Panel: DATASETS, WORKFLOWS, SOFTWARE AND AIS TO STUDY RELIGIONS: WHAT IS NEW AND WHAT IS AHEAD?



398_2.1 - A WORKFLOW FOR DIGITIZING AND SHARING ETHIOPIC MANUSCRIPTS

AUTHORS:
Ferrandino G. (University of Naples "L'Orientale" ~ Naples ~ Italy) , Ranieri T. (University of Naples "L'Orientale" ~ Naples ~ Italy) , D'Andrea A. (University of Naples "L'Orientale" ~ Naples ~ Italy)
Text:
The introduction of GenAI and machine learning techniques into philological studies is progressively transforming approaches to the digitization of sources. What was formerly a practice primarily aimed at the preservation of often unique paper-based documents has now evolved into an opportunity for a more rapid publication of ancient texts and for the creation of a virtual, interactive digital ecosystem. Systems for the recognition and interpretation of historical documents are achieving increasingly high levels of accuracy, even for lesser-documented languages, thereby allowing some of the most labor-intensive tasks traditionally undertaken by researchers—such as the reading and transcription of ancient texts—to be delegated to computational tools.
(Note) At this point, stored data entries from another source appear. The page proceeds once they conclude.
Relaxed structures: Ba2BiNbO6

In Ba2BiNbO6, every Ba atom was replaced by Sr or Pb. Each began in the structure of Ba2BiNbO6, and the atoms and the lattice relaxed within its symmetry.

Sr2BiNbO6 (C2/m), unstable to distortion according to a learned potential, relaxed in PBEsol (VASP):
{"group": "C2/m", "cell": {"a": 10.089, "b": 5.893, "c": 5.952, "beta": 124.33}, "sites": [["Bi", "2a", 0, 0, 0], ["Nb", "2d", 0, 0.5, 0.5], ["O", "4i", 0.2251, 0.5, 0.8308], ["O", "8j", 0.0614, 0.2644, 0.3352], ["Sr", "4i", 0.2464, 0, 0.7268]]}

Pb2BiNbO6 (C2/m), unstable to distortion according to a learned potential, relaxed in PBEsol (VASP):
{"group": "C2/m", "cell": {"a": 10.058, "b": 5.863, "c": 6.091, "beta": 124.38}, "sites": [["Bi", "2a", 0, 0, 0], ["Nb", "2d", 0, 0.5, 0.5], ["O", "4i", 0.2225, 0.5, 0.8187], ["O", "8j", 0.0642, 0.2602, 0.3407], ["Pb", "4i", 0.2452, 0, 0.7142]]}

Pb2BiNbO6 (P-1), held on the lattice of Ba2BiNbO6, relaxed in PBEsol (VASP):
{"group": "P-1", "cell": {"a": 5.992, "b": 5.996, "c": 6.043, "alpha": 119.29, "beta": 90.39, "gamma": 119.91}, "sites": [["Bi", "1a", 0, 0, 0], ["Nb", "1f", 0.5, 0, 0.5], ["O", "2i", 0.2022, 0.9874, 0.6618], ["O", "2i", 0.2779, 0.9037, 0.1804], ["O", "2i", 0.3256, 0.5405, 0.3377], ["Pb", "2i", 0.2484, 0.4662, 0.7141]]}
Relaxed crystal structures

Na3SbS4 (I-43m), relaxed in PBE:
{"group": "I-43m", "cell": {"a": 7.256}, "sites": [["Na", "6b", 0, 0.5, 0.5], ["Sb", "2a", 0, 0, 0], ["S", "8c", 0.1884, 0.1884, 0.1884]]}

Na3TaS4 (P-421c), relaxed in PBE:
{"group": "P-42_1c", "cell": {"a": 7.173, "c": 7.4}, "sites": [["Na", "4d", 0, 0.5, 0.4124], ["Na", "2a", 0, 0, 0], ["Ta", "2b", 0, 0, 0.5], ["S", "8e", 0.2878, 0.3444, 0.1755]]}

Na3TaS4 (I-43m), relaxed in PBE:
{"group": "I-43m", "cell": {"a": 7.218}, "sites": [["Na", "6b", 0, 0.5, 0.5], ["Ta", "2a", 0, 0, 0], ["S", "8c", 0.1835, 0.1835, 0.1835]]}

Na3SbS4 (Cmc21), relaxed in PBE:
{"group": "Cmc2_1", "cell": {"a": 10.242, "b": 10.42, "c": 7.218}, "sites": [["Na", "4a", 0, 0.2058, 0.5], ["Na", "8b", 0.2248, 0.5282, 0.0001], ["Sb", "4a", 0, 0.2528, 0.0007], ["S", "4a", 0, 0.4241, 0.2168], ["S", "4a", 0, 0.0559, 0.1641], ["S", "8b", 0.188, 0.2658, 0.8123]]}

NaAuS (Fddd), relaxed in PBE:
{"group": "Fddd", "origin": 2, "cell": {"a": 11.875, "b": 10.158, "c": 9.379}, "sites": [["Na", "16e", 0.4753, 0.125, 0.125], ["Au", "16c", 0, 0, 0], ["S", "16g", 0.125, 0.125, 0.8621]]}

NaAgS (Fddd), relaxed in PBE:
{"group": "Fddd", "origin": 2, "cell": {"a": 12.459, "b": 9.692, "c": 9.512}, "sites": [["Na", "16e", 0.4848, 0.125, 0.125], ["Ag", "16c", 0, 0, 0], ["S", "16g", 0.125, 0.125, 0.8581]]}

NaAuS (P42/ncm), relaxed in PBE:
{"group": "P4_2/ncm", "origin": 2, "cell": {"a": 5.189, "c": 10.688}, "sites": [["Na", "4b", 0.75, 0.25, 0.75], ["Au", "4d", 0, 0, 0], ["S", "4e", 0.25, 0.25, 0.1351]]}

LiAuS (P42/ncm), relaxed in PBE:
{"group": "P4_2/ncm", "origin": 2, "cell": {"a": 4.66, "c": 10.628}, "sites": [["Li", "4b", 0.75, 0.25, 0.75], ["Au", "4d", 0, 0, 0], ["S", "4e", 0.25, 0.25, 0.157]]}

Na3TaS4 (R3c), relaxed in PBE:
{"group": "R3c", "cell": {"a": 10.504, "c": 12.023}, "sites": [["Na", "18b", 0.3173, 0.1081, 0.167], ["Ta", "6a", 0, 0, -0.026], ["S", "6a", 0, 0, 0.1625], ["S", "18b", 0.2371, 0.1541, 0.9152]]}

Na3SbS4 (R3c), relaxed in PBE:
{"group": "R3c", "cell": {"a": 10.413, "c": 12.319}, "sites": [["Na", "18b", 0.3215, 0.1223, 0.167], ["Sb", "6a", 0, 0, 0.9855], ["S", "6a", 0, 0, 0.1765], ["S", "18b", 0.2477, 0.143, 0.9233]]}

Relaxed structures: Cs2AuInBr6

Hydrostatic pressure was applied to Cs2AuInBr6. The atoms and the lattice relaxed at each pressure.

Cs2AuInBr6 (Fm-3m), at 0.5 GPa, relaxed in PBE (Quantum ESPRESSO):
{"group": "Fm-3m", "cell": {"a": 11.106}, "sites": [["Au", "4b", 0, 0, 0.5], ["Br", "24e", 0, 0, 0.2494], ["Cs", "8c", 0.25, 0.25, 0.25], ["In", "4a", 0, 0, 0]]}

Cs2AuInBr6 (Fm-3m), at 1 GPa, relaxed in PBE (Quantum ESPRESSO):
{"group": "Fm-3m", "cell": {"a": 11.043}, "sites": [["Au", "4b", 0, 0, 0.5], ["Br", "24e", 0, 0, 0.2496], ["Cs", "8c", 0.25, 0.25, 0.25], ["In", "4a", 0, 0, 0]]}

Cs2AuInBr6 (Fm-3m), at 2 GPa, relaxed in PBE (Quantum ESPRESSO):
{"group": "Fm-3m", "cell": {"a": 10.934}, "sites": [["Au", "4b", 0, 0, 0.5], ["Br", "24e", 0, 0, 0.2497], ["Cs", "8c", 0.25, 0.25, 0.25], ["In", "4a", 0, 0, 0]]}
Relaxed structures: Nb3Ti5Si8

One point defect at a time was put into Nb3Ti5Si8: Ti vacancy (site 3 of 3); Nb vacancy (next to 2 Nb, 8 Si and 2 Ti). The perfect cell has 32 atoms. Its lattice was held, and the atoms relaxed.

Nb3Ti5Si8 (Cmmm), relaxed in r2SCAN (VASP):
{"group": "Cmmm", "cell": {"a": 8.935, "b": 15.073, "c": 3.566}, "sites": [["Nb", "2a", 0, 0, 0], ["Nb", "4h", 0.2462, 0.5, 0.5], ["Si", "4j", 0, 0.1268, 0.5], ["Si", "4j", 0, 0.373, 0.5], ["Si", "8p", 0.2445, 0.3722, 0], ["Ti", "2b", 0, 0.5, 0], ["Ti", "4f", 0.25, 0.25, 0.5], ["Ti", "4i", 0, 0.2483, 0]]}

Nb3Ti5Si8 (Cmmm), relaxed in PBE (VASP):
{"group": "Cmmm", "cell": {"a": 8.97, "b": 15.129, "c": 3.574}, "sites": [["Nb", "2a", 0, 0, 0], ["Nb", "4h", 0.246, 0.5, 0.5], ["Si", "4j", 0, 0.1271, 0.5], ["Si", "4j", 0, 0.3732, 0.5], ["Si", "8p", 0.246, 0.3722, 0], ["Ti", "2b", 0, 0.5, 0], ["Ti", "4f", 0.25, 0.25, 0.5], ["Ti", "4i", 0, 0.2486, 0]]}

A neutral Ti vacancy (site 3 of 3) in Nb3Ti5Si8 (Cmmm), 32-atom cell, relaxed in r2SCAN (VASP):
{"group": "Immm", "cell": {"a": 7.132, "b": 8.935, "c": 15.073}, "sites": [["Nb", "2a", 0, 0, 0], ["Nb", "2b", 0, 0.5, 0.5], ["Nb", "8n", 0.2461, 0.2699, 0], ["Si", "8l", 0, 0.2499, 0.3743], ["Si", "8l", 0, 0.2766, 0.1278], ["Si", "8m", 0.247, 0.5, 0.1296], ["Si", "8m", 0.2493, 0.5, 0.3771], ["Ti", "2c", 0, 0, 0.5], ["Ti", "4i", 0, 0, 0.2417], ["Ti", "4j", 0, 0.5, 0.2583], ["Ti", "8k", 0.25, 0.25, 0.25]]}

A neutral Ti vacancy (site 3 of 3) in Nb3Ti5Si8 (Cmmm), 32-atom cell, relaxed in PBE (VASP):
{"group": "Immm", "cell": {"a": 7.148, "b": 8.97, "c": 15.129}, "sites": [["Nb", "2a", 0, 0, 0], ["Nb", "2b", 0, 0.5, 0.5], ["Nb", "8n", 0.2456, 0.2704, 0], ["Si", "8l", 0, 0.2517, 0.3746], ["Si", "8l", 0, 0.2703, 0.1279], ["Si", "8m", 0.2462, 0.5, 0.129], ["Si", "8m", 0.2499, 0.5, 0.3768], ["Ti", "2c", 0, 0, 0.5], ["Ti", "4i", 0, 0, 0.2425], ["Ti", "4j", 0, 0.5, 0.2579], ["Ti", "8k", 0.25, 0.25, 0.25]]}

A neutral Nb vacancy (next to 2 Nb, 8 Si and 2 Ti) in Nb3Ti5Si8 (Cmmm), 32-atom cell, relaxed in r2SCAN (VASP):
{"group": "Imm2", "cell": {"a": 7.132, "b": 15.073, "c": 8.935}, "sites": [["Nb", "2a", 0, 0, 0.2643], ["Nb", "2a", 0, 0, 0.7576], ["Nb", "2b", 0, 0.5, 0.2401], ["Nb", "4c", 0.2347, 0.5, 0.5361], ["Si", "4d", 0, 0.1229, 0.0193], ["Si", "4d", 0, 0.1256, 0.5166], ["Si", "4d", 0, 0.3706, 0.5509], ["Si", "4d", 0, 0.3732, 0.9977], ["Si", "8e", 0.2451, 0.3699, 0.7789], ["Si", "8e", 0.2472, 0.3792, 0.3032], ["Ti", "4c", 0.248, 0, 0.4919], ["Ti", "4d", 0, 0.2399, 0.7763], ["Ti", "4d", 0, 0.2571, 0.2772], ["Ti", "8e", 0.25, 0.2506, 0.5276]]}

A neutral Nb vacancy (next to 2 Nb, 8 Si and 2 Ti) in Nb3Ti5Si8 (Cmmm), 32-atom cell, relaxed in PBE (VASP):
{"group": "Imm2", "cell": {"a": 7.148, "b": 15.129, "c": 8.97}, "sites": [["Nb", "2a", 0, 0, 0.2654], ["Nb", "2a", 0, 0, 0.7606], ["Nb", "2b", 0, 0.5, 0.2427], ["Nb", "4c", 0.2348, 0.5, 0.5341], ["Si", "4d", 0, 0.1234, 0.0225], ["Si", "4d", 0, 0.125, 0.5254], ["Si", "4d", 0, 0.371, 0.5536], ["Si", "4d", 0, 0.3725, 0.0114], ["Si", "8e", 0.2436, 0.3713, 0.7784], ["Si", "8e", 0.2472, 0.378, 0.2964], ["Ti", "4c", 0.2482, 0, 0.495], ["Ti", "4d", 0, 0.2414, 0.7743], ["Ti", "4d", 0, 0.2555, 0.2707], ["Ti", "8e", 0.2482, 0.251, 0.5226]]}

Relaxed structures from a DFT study of gaseous OsBr3; name: osmium tribromide

They can include metastable forms and fragments. An ion may have rearranged or come apart. Learned potentials proposed many of the starting structures.

The neutral form of OsBr3 (3 Br and 1 Os atoms, quartet), relaxed in ωB97X-D3(BJ):
4
pbc="F F F"
Os -0.171 -0.166 0.079
Br 0.976 -2.189 0.385
Br -2.202 1.004 0.188
Br 1.397 1.351 -0.652

The cation of OsBr3 (3 Br and 1 Os atoms, charge +1, triplet), relaxed in ωB97X-D3(BJ):
4
pbc="F F F"
Os 0 0.001 0
Br 0.6 -2.114 0.463
Br -2.132 0.651 0.285
Br 1.532 1.463 -0.749

The anion of OsBr3 (3 Br and 1 Os atoms, charge -1, quintet), relaxed in ωB97X-D3(BJ):
4
pbc="F F F"
Os 0.001 0.002 0
Br 0.764 -2.228 0.7
Br -2.081 0.93 0.924
Br 1.316 1.297 -1.623
Relaxed structures: Immm Sr2PdO3(001) on Pnma MoO3(100)

1 cell of Sr2PdO3(001) on 1 of MoO3(100), with [100] along [010]; the film is strained by +4.8% and −2.3% in the plane and −0.3% along its normal. The learned potential PET-MAD placed the film on the substrate, for up to three pairs of terminations. DFT then relaxed up to 6 Å on each side of the interface, with the rest of the substrate held and the rest of the film rigid, and the same atoms of each slab alone.

The interface (6 Mo, 30 O, 4 Pd and 8 Sr atoms), relaxed in r2SCAN+rVV10:
48
Lattice="3.6869 0 0 0 3.9015 0 0 0 60.48" pbc="T T F"
O 0.919 0.112 7.457
Mo 0.919 0.282 9.113
O 0.918 2.015 9.33
O 2.762 3.886 9.654
O 0.917 0.001 11.491
O 2.76 1.88 11.791
Mo 2.764 3.609 12.019
O 2.765 3.767 13.684
O 0.922 1.817 14.279
Mo 0.922 1.651 15.945
O 0.922 3.819 16.167
O 2.765 1.95 16.475
O 0.922 1.951 18.296
O 2.765 0.082 18.604
Mo 2.765 2.25 18.826
O 2.765 2.085 20.492
O 0.922 0.134 21.087
Mo 0.921 0.306 22.748
O 0.92 2.036 22.963
O 2.764 0.019 23.29
O 0.921 3.872 25.082
O 2.764 1.902 25.452
Mo 2.764 3.68 25.621
O 2.766 3.825 27.315
Sr 2.972 0.011 29.852
O 1.039 1.958 29.872
O 1.381 0.008 31.856
Pd 1.099 1.958 31.862
Sr 3.058 0.007 33.731
O 1.157 1.958 33.936
O 3.026 0.007 36.179
Sr 1.183 1.958 36.364
Pd 3.026 0.007 38.233
O 3.027 1.958 38.232
Sr 1.183 1.958 40.101
O 3.027 0.007 40.287
O 1.183 1.957 42.549
Sr 3.026 0.007 42.734
O 1.184 0.007 44.601
Pd 1.182 1.958 44.603
Sr 3.027 0.007 46.471
O 1.183 1.958 46.657
O 3.052 0.006 48.914
Sr 1.151 1.958 49.1
Pd 3.084 0.006 50.974
O 2.828 1.958 51.011
Sr 1.148 1.956 52.851
O 3.077 0.007 53.013

The strained slab of Immm Sr2PdO3(001) alone (12 O, 4 Pd and 8 Sr atoms), relaxed in r2SCAN+rVV10:
24
Lattice="3.6869 0 0 0 3.9015 0 0 0 38.4" pbc="T T F"
O 1.128 1.954 7.595
Sr 3.067 0.004 7.77
O 1.409 0.004 9.608
Pd 1.126 1.954 9.641
Sr 3.069 0.004 11.53
O 1.159 1.955 11.706
O 3.036 0.004 13.963
Sr 1.193 1.955 14.148
Pd 3.035 0.004 16.017
O 3.037 1.955 16.015
Sr 1.193 1.955 17.884
O 3.037 0.005 18.07
O 1.193 1.955 20.333
Sr 3.036 0.005 20.518
O 1.194 0.005 22.385
Pd 1.192 1.955 22.387
Sr 3.036 0.005 24.254
O 1.193 1.955 24.44
O 3.062 0.003 26.698
Sr 1.161 1.955 26.883
Pd 3.094 0.003 28.757
O 2.838 1.955 28.794
Sr 1.157 1.954 30.635
O 3.087 0.004 30.796

Relaxed structures: Cu2GaInO4

One point defect at a time was put into Cu2GaInO4: In vacancy; Cu vacancy; Ga-on-Cu antisite. The perfect cell has 32 atoms. Its lattice was held, and the atoms relaxed.

A neutral Cu vacancy in Cu2GaInO4 (P-3m1), 32-atom cell, relaxed in PBEsol (VASP):
{"group": "P3m1", "cell": {"a": 6.275, "c": 11.544}, "sites": [["Cu", "1b", "1/3", "2/3", 0.2414], ["Cu", "3d", 0.3544, 0.1772, 0.2417], ["Cu", "3d", 0.5001, 0.0003, 0.7583], ["Ga", "1c", "2/3", "1/3", 0.0003], ["Ga", "3d", 0.1633, 0.3265, 0.9971], ["In", "1c", "2/3", "1/3", 0.502], ["In", "3d", 0.1646, 0.3291, 0.5015], ["O", "1a", 0, 0, 0.595], ["O", "1a", 0, 0, 0.9242], ["O", "1b", "1/3", "2/3", 0.082], ["O", "1b", "1/3", "2/3", 0.401], ["O", "3d", 0.0003, 0.5001, 0.6008], ["O", "3d", 0.3393, 0.1697, 0.3986], ["O", "3d", 0.3421, 0.171, 0.0844], ["O", "3d", 0.5003, 0.0006, 0.9161]]}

The digital resources thus produced must subsequently be encoded in accordance with international standards to ensure their publication, retrieval, preservation, and dissemination, contributing to a redefinition of the concept of documentary archiving. In this context, the metadata creation process plays a central role, as it enables the definition of the entire workflow—both philological and technical—while contributing to the production of scholarly objects that are accessible even to users without advanced technical expertise. This contribution examines the processes of acquisition, transcription, and online publication of a collection of religious manuscripts written in Geʿez. The documents were transcribed using the Transkribus platform and subsequently encoded with the Oxygen software according to the TEI standard. To ensure interoperability, the metadata were mapped to the Dublin Core schema, a general-purpose descriptive model that nonetheless effectively supports data integration and reusability. Finally, to support scholarly study and analysis, a text annotation system was designed, whose notes can be converted into Dublin Core metadata and associated with the original historical document.